To be in that liminal space is to have good company, though that does not always comfort me. Think of the big stories in the Bible and how many of them spend their time in between the promises given and the promises fulfilled. Most of Abraham and Sarah’s story takes place in between the promise that they will have a son and when Isaac is finally born. Even then they never really see God’s promise that their family will be a great nation fulfilled. In the Torah, the Israelites spend most of their time after being rescued from Egypt in the wilderness and don’t even get to the Promised Land until the events in Joshua. The prophets ache for the people to return to faithfulness or for God to end the Exile or for Messiah to come.
It seems that to be a person of biblical faith means to be in a state of waiting in between the promise given and the promise fulfilled. In Advent, we remember that God fulfilled that first promise, to send Messiah and save God’s people from their sins. We also stand in the in-between, waiting for the second promise, when Jesus will return and bring the new creation to its fulfillment and defeat sin and death completely. We stand in between two candles, looking back and looking ahead, remembering that we can look ahead with hope because of what has happened in the past. It may be a hope that is hard to see at times.

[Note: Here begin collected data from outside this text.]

Relaxed structures: CuF3

In CuF3, one Cu atom in 8 was replaced by Cd or Pt. All runs used one cell of 32 atoms, in which the atoms and the lattice relaxed.

CuF3 (Im-3), relaxed in BEEF-vdW (VASP):
{"group": "Im-3", "cell": {"a": 7.449}, "sites": [["Cu", "8c", 0.25, 0.25, 0.25], ["F", "24g", 0, 0.2011, 0.292]]}

CuF3 (Im-3), relaxed in r2SCAN+D3(BJ) (our DFT code):
{"group": "Im-3", "cell": {"a": 7.256}, "sites": [["Cu", "8c", 0.25, 0.25, 0.25], ["F", "24g", 0, 0.2051, 0.2889]]}

CuF3 (Im-3), relaxed in HSE06 (our DFT code):
{"group": "Im-3", "cell": {"a": 7.442}, "sites": [["Cu", "8c", 0.25, 0.25, 0.25], ["F", "24g", 0, 0.2345, 0.2647]]}

Cd substituting for Cu in CuF3 (Im-3), 1 in 8, relaxed in r2SCAN (our DFT code):
{"group": "R-3", "cell": {"a": 10.402, "c": 12.985}, "sites": [["Cd", "3a", 0, 0, 0], ["Cu", "3b", 0, 0, 0.5], ["Cu", "9d", 0, 0.5, 0.5], ["Cu", "9e", 0, 0.5, 0], ["F", "18f", 0.0189, 0.785, 0.2292], ["F", "18f", 0.0204, 0.7416, 0.7234], ["F", "18f", 0.0307, 0.8492, 0.9046], ["F", "18f", 0.0675, 0.8995, 0.4175]]}

Cd substituting for Cu in CuF3 (Im-3), 1 in 8, relaxed in PBEsol (our DFT code):
{"group": "R-3", "cell": {"a": 10.433, "c": 12.925}, "sites": [["Cd", "3a", 0, 0, 0], ["Cu", "3b", 0, 0, 0.5], ["Cu", "9d", 0, 0.5, 0.5], ["Cu", "9e", 0, 0.5, 0], ["F", "18f", 0.0232, 0.784, 0.2282], ["F", "18f", 0.0248, 0.7468, 0.7231], ["F", "18f", 0.0303, 0.8499, 0.9054], ["F", "18f", 0.06, 0.8926, 0.4171]]}

Cd substituting for Cu in CuF3 (Im-3), 1 in 8, relaxed in BEEF-vdW (VASP):
{"group": "R-3", "cell": {"a": 10.633, "c": 13.205}, "sites": [["Cd", "3a", 0, 0, 0], ["Cu", "3b", 0, 0, 0.5], ["Cu", "9d", 0, 0.5, 0.5], ["Cu", "9e", 0, 0.5, 0], ["F", "18f", 0.0261, 0.7853, 0.2245], ["F", "18f", 0.0269, 0.7508, 0.7187], ["F", "18f", 0.0271, 0.8459, 0.9049], ["F", "18f", 0.0518, 0.8849, 0.4167]]}

Cd substituting for Cu in CuF3 (Im-3), 1 in 8, relaxed in r2SCAN+D3(BJ) (our DFT code):
{"group": "R-3", "cell": {"a": 10.35, "c": 12.901}, "sites": [["Cd", "3a", 0, 0, 0], ["Cu", "3b", 0, 0, 0.5], ["Cu", "9d", 0, 0.5, 0.5], ["Cu", "9e", 0, 0.5, 0], ["F", "18f", 0.0218, 0.7849, 0.226], ["F", "18f", 0.0233, 0.7465, 0.7201], ["F", "18f", 0.0283, 0.8469, 0.9044], ["F", "18f", 0.0589, 0.8914, 0.4172]]}

Cd substituting for Cu in CuF3 (Im-3), 1 in 8, relaxed in HSE06 (our DFT code) (doubtful: the cells may differ in a second way, such as a distortion that only some of them made, so their differences needn't come from the stated change):
{"group": "R-3", "cell": {"a": 10.294, "c": 13.462}, "sites": [["Cd", "3a", 0, 0, 0], ["Cu", "3b", 0, 0, 0.5], ["Cu", "9d", 0, 0.5, 0.5], ["Cu", "9e", 0, 0.5, 0], ["F", "18f", 0, 0.1999, 0.7686], ["F", "18f", 0.0107, 0.3088, 0.2722], ["F", "18f", 0.0325, 0.8431, 0.9067], ["F", "18f", 0.0396, 0.1604, 0.42]]}

Pt substituting for Cu in CuF3 (Im-3), 1 in 8, relaxed in r2SCAN (our DFT code):
{"group": "R-3", "cell": {"a": 10.324, "c": 12.839}, "sites": [["Cu", "3b", 0, 0, 0.5], ["Cu", "9d", 0, 0.5, 0.5], ["Cu", "9e", 0, 0.5, 0], ["F", "18f", 0.0034, 0.85, 0.9142], ["F", "18f", 0.02, 0.7738, 0.2269], ["F", "18f", 0.029, 0.7544, 0.7264], ["F", "18f", 0.0554, 0.8884, 0.4158], ["Pt", "3a", 0, 0, 0]]}

Pt substituting for Cu in CuF3 (Im-3), 1 in 8, relaxed in PBEsol (our DFT code):
{"group": "R-3", "cell": {"a": 10.343, "c": 12.842}, "sites": [["Cu", "3b", 0, 0, 0.5], ["Cu", "9d", 0, 0.5, 0.5], ["Cu", "9e", 0, 0.5, 0], ["F", "18f", 0.0026, 0.85, 0.9145], ["F", "18f", 0.0217, 0.7733, 0.2254], ["F", "18f", 0.0297, 0.7565, 0.7252], ["F", "18f", 0.051, 0.8846, 0.4157], ["Pt", "3a", 0, 0, 0]]}

Pt substituting for Cu in CuF3 (Im-3), 1 in 8, relaxed in BEEF-vdW (VASP):
{"group": "R-3", "cell": {"a": 10.564, "c": 13.142}, "sites": [["Cu", "3b", 0, 0, 0.5], ["Cu", "9d", 0, 0.5, 0.5], ["Cu", "9e", 0, 0.5, 0], ["F", "18f", 0.0018, 0.1515, 0.0847], ["F", "18f", 0.0236, 0.7721, 0.2225], ["F", "18f", 0.0334, 0.7612, 0.7232], ["F", "18f", 0.0457, 0.8796, 0.415], ["Pt", "3a", 0, 0, 0]]}

Pt substituting for Cu in CuF3 (Im-3), 1 in 8, relaxed in r2SCAN+D3(BJ) (our DFT code):
{"group": "R-3", "cell": {"a": 10.271, "c": 12.782}, "sites": [["Cu", "3b", 0, 0, 0.5], ["Cu", "9d", 0, 0.5, 0.5], ["Cu", "9e", 0, 0.5, 0], ["F", "18f", 0.0019, 0.8485, 0.9139], ["F", "18f", 0.0222, 0.7735, 0.2249], ["F", "18f", 0.031, 0.7574, 0.7245], ["F", "18f", 0.0504, 0.8839, 0.4155], ["Pt", "3a", 0, 0, 0]]}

This past Sunday, the Gospel reading in the Revised Common Lectionary brought us to the story when Joseph, Jesus’ adoptive father, receives news about Mary’s miraculous pregnancy. We read this in Matthew 1.18-25:
Now the birth of Jesus the Messiah took place in this way. When his mother Mary had been engaged to Joseph, but before they lived together, she was found to be with child from the Holy Spirit. Her husband Joseph, being a righteous man and unwilling to expose her to public disgrace, planned to dismiss her quietly. But just when he had resolved to do this, an angel of the Lord appeared to him in a dream and said, “Joseph, son of David, do not be afraid to take Mary as your wife, for the child conceived in her is from the Holy Spirit. She will bear a son, and you are to name him Jesus, for he will save his people from their sins.” All this took place to fulfill what had been spoken by the Lord through the prophet: “Look, the virgin shall conceive and bear a son, and they shall name him Emmanuel,” which means, “God is with us.” When Joseph awoke from sleep, he did as the angel of the Lord commanded him; he took her as his wife, but had no marital relations with her until she had borne a son; and he named him Jesus. (NRSV)I found this passage surprising and challenging as I reflected on it last week. The Gospel describes Joseph as “a righteous man,” a man who follows God’s will. To give a sense of how important a designation it was, at the time of Matthew’s writing, the term “a righteous man” was often used to describe the patriarchs—Abraham, Isaac, and Jacob. Here is a person who is close to God, who knows God’s heart, whose character and reason were shaped by God’s teaching over time. Matthew appears to insinuate that Joseph’s plan to dismiss Mary quietly when he discovered she was pregnant with someone else’s baby was the compassionate thing to do and under normal circumstances, would have been godly. Yet despite all that formation, despite being a righteous person, Joseph was going to do something that went against God’s plan. How could that happen?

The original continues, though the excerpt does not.